:: Your assignment ::
Wherever the string "Immm" turns up in the data, copy the whole line.

Dataset entries:
· · · · ·

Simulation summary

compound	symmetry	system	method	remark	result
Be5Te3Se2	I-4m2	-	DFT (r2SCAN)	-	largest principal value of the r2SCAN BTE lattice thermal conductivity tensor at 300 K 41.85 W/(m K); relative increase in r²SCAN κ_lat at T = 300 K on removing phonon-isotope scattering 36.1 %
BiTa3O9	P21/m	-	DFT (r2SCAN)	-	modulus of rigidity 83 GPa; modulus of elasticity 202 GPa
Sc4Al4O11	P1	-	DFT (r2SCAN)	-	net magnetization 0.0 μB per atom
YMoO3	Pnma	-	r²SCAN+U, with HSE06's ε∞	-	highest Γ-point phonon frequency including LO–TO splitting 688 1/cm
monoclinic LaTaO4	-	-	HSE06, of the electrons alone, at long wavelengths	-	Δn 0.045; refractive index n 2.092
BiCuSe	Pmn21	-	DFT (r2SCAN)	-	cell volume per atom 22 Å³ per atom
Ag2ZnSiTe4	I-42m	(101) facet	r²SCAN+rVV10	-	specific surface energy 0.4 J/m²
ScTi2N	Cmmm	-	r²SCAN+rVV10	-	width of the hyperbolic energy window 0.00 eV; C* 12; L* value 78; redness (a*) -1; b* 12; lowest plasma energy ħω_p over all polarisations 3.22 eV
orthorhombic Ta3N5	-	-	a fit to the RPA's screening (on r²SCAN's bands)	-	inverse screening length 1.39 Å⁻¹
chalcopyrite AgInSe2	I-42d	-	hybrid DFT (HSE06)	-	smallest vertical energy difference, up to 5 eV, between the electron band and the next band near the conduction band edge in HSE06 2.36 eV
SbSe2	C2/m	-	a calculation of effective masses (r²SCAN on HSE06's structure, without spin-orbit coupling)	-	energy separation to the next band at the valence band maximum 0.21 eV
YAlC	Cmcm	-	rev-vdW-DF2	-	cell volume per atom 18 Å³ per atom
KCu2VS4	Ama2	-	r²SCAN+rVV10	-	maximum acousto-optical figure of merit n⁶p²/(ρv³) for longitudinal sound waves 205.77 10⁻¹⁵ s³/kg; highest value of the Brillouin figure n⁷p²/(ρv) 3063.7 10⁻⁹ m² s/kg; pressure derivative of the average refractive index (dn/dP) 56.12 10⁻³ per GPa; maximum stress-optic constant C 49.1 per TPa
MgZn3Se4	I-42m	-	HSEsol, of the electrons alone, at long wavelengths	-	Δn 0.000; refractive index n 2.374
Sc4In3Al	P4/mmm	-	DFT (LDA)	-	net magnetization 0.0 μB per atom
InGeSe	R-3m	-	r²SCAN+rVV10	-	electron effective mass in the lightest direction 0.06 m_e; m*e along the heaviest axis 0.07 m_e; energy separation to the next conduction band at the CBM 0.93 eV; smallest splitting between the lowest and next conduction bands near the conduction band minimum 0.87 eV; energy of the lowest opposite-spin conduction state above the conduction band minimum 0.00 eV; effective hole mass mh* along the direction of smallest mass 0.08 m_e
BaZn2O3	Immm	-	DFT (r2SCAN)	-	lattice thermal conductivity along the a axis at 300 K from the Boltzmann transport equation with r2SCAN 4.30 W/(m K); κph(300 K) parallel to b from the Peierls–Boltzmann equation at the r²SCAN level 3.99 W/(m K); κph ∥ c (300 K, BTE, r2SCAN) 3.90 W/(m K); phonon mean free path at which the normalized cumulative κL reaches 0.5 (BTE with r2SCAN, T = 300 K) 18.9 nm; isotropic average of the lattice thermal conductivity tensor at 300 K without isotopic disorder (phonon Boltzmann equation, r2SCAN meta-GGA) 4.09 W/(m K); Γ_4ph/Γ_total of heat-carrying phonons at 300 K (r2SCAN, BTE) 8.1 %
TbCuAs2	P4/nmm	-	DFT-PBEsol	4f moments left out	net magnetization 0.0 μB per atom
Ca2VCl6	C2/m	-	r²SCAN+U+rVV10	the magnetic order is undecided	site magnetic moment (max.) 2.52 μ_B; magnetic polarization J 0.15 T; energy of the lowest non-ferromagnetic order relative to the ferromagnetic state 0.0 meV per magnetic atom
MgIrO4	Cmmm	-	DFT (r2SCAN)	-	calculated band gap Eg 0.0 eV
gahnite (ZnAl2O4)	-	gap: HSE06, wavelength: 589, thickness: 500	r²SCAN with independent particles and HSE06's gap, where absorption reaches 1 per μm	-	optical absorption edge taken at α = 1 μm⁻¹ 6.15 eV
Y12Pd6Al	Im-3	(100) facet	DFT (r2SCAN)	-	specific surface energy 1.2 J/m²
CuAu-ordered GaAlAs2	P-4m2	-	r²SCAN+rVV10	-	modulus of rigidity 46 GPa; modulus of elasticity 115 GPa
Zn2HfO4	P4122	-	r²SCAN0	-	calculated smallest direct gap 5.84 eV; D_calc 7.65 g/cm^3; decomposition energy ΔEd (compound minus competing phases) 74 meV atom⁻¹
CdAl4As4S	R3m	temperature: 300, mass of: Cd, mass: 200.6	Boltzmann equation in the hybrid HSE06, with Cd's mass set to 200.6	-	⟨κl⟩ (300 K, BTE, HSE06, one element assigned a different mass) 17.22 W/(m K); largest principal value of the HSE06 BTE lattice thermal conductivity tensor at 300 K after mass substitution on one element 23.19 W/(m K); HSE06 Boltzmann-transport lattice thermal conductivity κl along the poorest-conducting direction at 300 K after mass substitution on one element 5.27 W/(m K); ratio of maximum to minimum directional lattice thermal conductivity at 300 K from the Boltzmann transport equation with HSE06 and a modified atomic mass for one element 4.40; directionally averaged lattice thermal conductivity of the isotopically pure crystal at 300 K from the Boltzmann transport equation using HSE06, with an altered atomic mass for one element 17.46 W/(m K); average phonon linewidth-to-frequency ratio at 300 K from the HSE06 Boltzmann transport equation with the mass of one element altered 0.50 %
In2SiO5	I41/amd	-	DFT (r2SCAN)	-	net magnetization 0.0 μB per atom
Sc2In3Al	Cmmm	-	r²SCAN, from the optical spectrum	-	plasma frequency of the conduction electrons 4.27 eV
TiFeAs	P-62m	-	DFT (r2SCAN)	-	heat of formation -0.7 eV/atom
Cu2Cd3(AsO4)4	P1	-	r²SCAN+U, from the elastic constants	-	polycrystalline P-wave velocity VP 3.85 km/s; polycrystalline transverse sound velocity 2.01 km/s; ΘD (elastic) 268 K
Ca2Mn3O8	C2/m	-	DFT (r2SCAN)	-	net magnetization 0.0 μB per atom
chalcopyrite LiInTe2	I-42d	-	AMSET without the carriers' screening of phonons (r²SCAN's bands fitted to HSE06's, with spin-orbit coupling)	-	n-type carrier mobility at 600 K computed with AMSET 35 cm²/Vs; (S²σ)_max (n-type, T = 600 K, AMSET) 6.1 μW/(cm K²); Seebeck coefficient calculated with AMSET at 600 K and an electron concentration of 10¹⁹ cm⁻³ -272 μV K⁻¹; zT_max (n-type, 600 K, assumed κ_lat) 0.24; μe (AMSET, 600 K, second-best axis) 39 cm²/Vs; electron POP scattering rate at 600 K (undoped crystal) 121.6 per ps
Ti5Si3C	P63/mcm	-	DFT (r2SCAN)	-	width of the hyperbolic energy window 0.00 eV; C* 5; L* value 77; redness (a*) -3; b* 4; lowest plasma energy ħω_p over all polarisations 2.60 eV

· · · · ·

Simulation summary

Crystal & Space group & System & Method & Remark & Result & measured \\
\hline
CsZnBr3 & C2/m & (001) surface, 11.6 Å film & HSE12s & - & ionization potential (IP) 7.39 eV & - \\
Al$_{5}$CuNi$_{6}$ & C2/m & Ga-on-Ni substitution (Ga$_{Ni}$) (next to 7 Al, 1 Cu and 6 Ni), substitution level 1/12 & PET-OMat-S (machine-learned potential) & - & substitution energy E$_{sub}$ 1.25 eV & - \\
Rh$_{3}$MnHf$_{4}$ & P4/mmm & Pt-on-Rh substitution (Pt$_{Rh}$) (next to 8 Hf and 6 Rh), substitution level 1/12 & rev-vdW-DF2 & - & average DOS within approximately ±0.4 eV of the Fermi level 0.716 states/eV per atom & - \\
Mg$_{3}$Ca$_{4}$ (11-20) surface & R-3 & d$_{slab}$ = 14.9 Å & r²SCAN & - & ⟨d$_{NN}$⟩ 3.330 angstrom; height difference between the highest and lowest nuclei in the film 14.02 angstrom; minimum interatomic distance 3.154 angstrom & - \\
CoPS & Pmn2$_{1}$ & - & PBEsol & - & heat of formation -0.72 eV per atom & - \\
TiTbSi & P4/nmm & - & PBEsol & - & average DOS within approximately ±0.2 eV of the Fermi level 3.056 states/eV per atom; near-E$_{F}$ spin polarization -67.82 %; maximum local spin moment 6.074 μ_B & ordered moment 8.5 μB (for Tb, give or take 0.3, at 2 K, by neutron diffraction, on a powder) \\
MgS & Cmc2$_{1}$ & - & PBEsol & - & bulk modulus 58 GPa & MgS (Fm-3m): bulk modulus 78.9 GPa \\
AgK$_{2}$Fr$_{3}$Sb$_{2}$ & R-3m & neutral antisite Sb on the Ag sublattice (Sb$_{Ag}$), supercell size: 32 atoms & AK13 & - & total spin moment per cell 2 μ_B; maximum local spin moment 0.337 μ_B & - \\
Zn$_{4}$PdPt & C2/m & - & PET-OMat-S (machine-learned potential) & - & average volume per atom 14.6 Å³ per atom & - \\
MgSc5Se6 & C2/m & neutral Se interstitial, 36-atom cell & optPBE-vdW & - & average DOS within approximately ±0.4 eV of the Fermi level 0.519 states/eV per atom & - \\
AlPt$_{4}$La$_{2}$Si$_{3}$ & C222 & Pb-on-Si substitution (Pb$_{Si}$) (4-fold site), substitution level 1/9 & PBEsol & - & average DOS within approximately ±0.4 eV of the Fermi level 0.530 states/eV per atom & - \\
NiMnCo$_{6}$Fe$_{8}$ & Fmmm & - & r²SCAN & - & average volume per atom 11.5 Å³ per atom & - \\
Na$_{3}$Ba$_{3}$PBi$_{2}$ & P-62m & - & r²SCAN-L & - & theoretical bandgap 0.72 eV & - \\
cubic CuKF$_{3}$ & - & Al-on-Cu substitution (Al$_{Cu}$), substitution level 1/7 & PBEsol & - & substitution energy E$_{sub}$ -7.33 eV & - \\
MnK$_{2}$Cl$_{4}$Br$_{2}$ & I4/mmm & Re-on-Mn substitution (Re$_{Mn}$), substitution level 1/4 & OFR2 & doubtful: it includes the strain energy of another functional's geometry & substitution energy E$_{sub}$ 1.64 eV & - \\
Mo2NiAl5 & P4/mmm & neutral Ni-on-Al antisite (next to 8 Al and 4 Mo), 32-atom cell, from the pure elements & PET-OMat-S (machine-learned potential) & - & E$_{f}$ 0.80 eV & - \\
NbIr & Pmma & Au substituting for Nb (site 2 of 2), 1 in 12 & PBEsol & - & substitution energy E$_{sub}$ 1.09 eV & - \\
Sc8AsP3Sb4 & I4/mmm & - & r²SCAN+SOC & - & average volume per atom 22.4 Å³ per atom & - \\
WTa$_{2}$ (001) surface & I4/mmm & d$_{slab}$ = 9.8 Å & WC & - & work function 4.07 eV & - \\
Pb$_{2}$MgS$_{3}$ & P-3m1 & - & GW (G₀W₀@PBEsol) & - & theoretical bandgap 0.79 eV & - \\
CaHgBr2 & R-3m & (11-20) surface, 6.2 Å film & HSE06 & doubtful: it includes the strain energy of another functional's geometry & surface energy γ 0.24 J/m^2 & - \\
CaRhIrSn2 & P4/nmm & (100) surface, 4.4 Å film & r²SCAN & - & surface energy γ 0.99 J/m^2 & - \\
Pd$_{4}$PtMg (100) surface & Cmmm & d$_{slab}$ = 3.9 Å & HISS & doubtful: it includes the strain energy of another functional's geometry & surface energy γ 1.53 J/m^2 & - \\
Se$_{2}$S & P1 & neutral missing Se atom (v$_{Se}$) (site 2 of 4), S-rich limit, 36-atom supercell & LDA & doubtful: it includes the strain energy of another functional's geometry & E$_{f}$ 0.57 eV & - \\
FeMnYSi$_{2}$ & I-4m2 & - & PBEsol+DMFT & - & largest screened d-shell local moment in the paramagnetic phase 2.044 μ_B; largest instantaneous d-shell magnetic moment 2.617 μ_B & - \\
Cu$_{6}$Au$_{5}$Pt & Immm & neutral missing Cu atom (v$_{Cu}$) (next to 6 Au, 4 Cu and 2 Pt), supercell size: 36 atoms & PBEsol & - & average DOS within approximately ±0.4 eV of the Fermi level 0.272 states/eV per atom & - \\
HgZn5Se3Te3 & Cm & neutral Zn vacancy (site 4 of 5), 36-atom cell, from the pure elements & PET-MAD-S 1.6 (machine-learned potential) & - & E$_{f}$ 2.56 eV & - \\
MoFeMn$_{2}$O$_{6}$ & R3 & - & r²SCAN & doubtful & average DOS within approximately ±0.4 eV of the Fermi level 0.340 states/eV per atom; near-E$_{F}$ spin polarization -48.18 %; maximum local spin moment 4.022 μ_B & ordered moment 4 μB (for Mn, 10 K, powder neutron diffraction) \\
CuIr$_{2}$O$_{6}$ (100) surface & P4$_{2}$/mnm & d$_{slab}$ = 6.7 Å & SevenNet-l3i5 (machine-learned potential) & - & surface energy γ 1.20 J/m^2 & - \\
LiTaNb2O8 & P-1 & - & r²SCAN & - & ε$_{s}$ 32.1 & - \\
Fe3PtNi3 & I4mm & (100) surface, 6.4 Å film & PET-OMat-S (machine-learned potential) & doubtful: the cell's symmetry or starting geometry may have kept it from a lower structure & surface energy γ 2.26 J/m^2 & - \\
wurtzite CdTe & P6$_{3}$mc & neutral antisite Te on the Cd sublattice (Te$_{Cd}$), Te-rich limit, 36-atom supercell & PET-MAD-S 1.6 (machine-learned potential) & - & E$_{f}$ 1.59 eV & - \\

· · · · ·

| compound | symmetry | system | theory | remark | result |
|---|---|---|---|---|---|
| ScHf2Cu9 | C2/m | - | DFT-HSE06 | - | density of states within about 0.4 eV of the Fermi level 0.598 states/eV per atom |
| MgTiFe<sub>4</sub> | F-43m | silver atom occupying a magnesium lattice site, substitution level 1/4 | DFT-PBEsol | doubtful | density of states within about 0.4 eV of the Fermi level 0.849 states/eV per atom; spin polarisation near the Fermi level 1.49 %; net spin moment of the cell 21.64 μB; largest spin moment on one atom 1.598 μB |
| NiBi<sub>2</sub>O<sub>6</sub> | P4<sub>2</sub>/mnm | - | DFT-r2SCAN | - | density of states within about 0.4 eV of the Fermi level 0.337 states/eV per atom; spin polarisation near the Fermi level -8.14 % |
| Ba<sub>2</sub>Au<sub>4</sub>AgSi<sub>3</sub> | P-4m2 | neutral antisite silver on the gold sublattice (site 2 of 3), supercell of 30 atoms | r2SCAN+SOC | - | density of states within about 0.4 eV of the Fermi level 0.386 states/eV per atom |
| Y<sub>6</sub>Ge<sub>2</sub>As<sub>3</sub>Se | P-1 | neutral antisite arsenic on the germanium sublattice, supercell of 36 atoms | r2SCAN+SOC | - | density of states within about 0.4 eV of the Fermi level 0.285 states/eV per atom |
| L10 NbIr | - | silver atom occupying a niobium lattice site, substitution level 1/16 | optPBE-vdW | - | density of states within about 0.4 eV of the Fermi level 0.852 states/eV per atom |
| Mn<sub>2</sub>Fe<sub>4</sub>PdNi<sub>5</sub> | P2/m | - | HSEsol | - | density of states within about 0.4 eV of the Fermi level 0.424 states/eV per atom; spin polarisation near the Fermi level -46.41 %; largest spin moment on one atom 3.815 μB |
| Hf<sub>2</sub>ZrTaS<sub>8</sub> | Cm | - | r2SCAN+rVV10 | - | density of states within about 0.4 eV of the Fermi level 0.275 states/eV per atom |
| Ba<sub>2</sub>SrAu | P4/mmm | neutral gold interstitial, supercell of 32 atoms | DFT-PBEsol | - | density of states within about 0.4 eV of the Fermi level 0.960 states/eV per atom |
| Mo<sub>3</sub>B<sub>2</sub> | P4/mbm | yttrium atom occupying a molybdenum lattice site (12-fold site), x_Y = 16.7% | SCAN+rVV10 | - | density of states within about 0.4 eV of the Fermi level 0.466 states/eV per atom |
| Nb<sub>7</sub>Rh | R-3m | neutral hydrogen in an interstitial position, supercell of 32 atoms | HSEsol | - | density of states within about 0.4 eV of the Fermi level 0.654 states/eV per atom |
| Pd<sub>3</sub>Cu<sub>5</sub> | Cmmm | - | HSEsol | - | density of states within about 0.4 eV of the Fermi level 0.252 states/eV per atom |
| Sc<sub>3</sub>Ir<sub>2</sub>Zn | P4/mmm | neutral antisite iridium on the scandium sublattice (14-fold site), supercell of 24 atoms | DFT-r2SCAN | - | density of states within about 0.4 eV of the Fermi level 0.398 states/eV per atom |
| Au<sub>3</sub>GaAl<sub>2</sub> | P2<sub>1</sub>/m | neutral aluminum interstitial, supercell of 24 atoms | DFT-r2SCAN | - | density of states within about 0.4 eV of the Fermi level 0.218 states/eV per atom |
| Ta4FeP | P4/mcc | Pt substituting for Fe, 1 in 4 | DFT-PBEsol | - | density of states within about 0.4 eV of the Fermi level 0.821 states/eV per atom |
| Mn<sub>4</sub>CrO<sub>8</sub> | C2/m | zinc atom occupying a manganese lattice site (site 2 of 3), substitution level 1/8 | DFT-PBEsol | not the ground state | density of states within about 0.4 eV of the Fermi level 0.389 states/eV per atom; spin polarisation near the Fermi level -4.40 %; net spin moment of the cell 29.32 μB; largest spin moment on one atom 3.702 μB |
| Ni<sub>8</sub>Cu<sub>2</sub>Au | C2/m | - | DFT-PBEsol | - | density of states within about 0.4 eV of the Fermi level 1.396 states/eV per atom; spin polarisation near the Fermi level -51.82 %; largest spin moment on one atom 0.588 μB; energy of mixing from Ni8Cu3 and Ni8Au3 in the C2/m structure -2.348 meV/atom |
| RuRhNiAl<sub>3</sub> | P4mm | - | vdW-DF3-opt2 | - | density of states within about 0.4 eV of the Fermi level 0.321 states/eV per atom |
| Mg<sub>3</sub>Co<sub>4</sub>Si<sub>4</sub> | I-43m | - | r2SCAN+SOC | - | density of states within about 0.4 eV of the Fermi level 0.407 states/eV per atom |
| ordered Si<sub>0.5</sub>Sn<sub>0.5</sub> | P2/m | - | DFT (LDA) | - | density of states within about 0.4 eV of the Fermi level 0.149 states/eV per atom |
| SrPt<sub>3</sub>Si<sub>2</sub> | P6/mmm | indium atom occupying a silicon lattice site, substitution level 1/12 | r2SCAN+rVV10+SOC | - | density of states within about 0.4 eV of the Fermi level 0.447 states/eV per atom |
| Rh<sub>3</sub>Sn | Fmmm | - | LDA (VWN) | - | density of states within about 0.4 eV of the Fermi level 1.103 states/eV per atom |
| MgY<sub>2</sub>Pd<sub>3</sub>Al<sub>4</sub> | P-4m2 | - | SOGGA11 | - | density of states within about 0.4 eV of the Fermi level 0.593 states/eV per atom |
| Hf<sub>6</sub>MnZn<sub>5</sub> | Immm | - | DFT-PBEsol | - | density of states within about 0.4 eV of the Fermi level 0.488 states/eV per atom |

· · · · ·

:: Task solution ::
BaZn2O3	Immm	-	DFT (r2SCAN)	-	lattice thermal conductivity along the a axis at 300 K from the Boltzmann transport equation with r2SCAN 4.30 W/(m K); κph(300 K) parallel to b from the Peierls–Boltzmann equation at the r²SCAN level 3.99 W/(m K); κph ∥ c (300 K, BTE, r2SCAN) 3.90 W/(m K); phonon mean free path at which the normalized cumulative κL reaches 0.5 (BTE with r2SCAN, T = 300 K) 18.9 nm; isotropic average of the lattice thermal conductivity tensor at 300 K without isotopic disorder (phonon Boltzmann equation, r2SCAN meta-GGA) 4.09 W/(m K); Γ_4ph/Γ_total of heat-carrying phonons at 300 K (r2SCAN, BTE) 8.1 %
Cu$_{6}$Au$_{5}$Pt & Immm & neutral missing Cu atom (v$_{Cu}$) (next to 6 Au, 4 Cu and 2 Pt), supercell size: 36 atoms & PBEsol & - & average DOS within approximately ±0.4 eV of the Fermi level 0.272 states/eV per atom & - \\
| Hf<sub>6</sub>MnZn<sub>5</sub> | Immm | - | DFT-PBEsol | - | density of states within about 0.4 eV of the Fermi level 0.488 states/eV per atom |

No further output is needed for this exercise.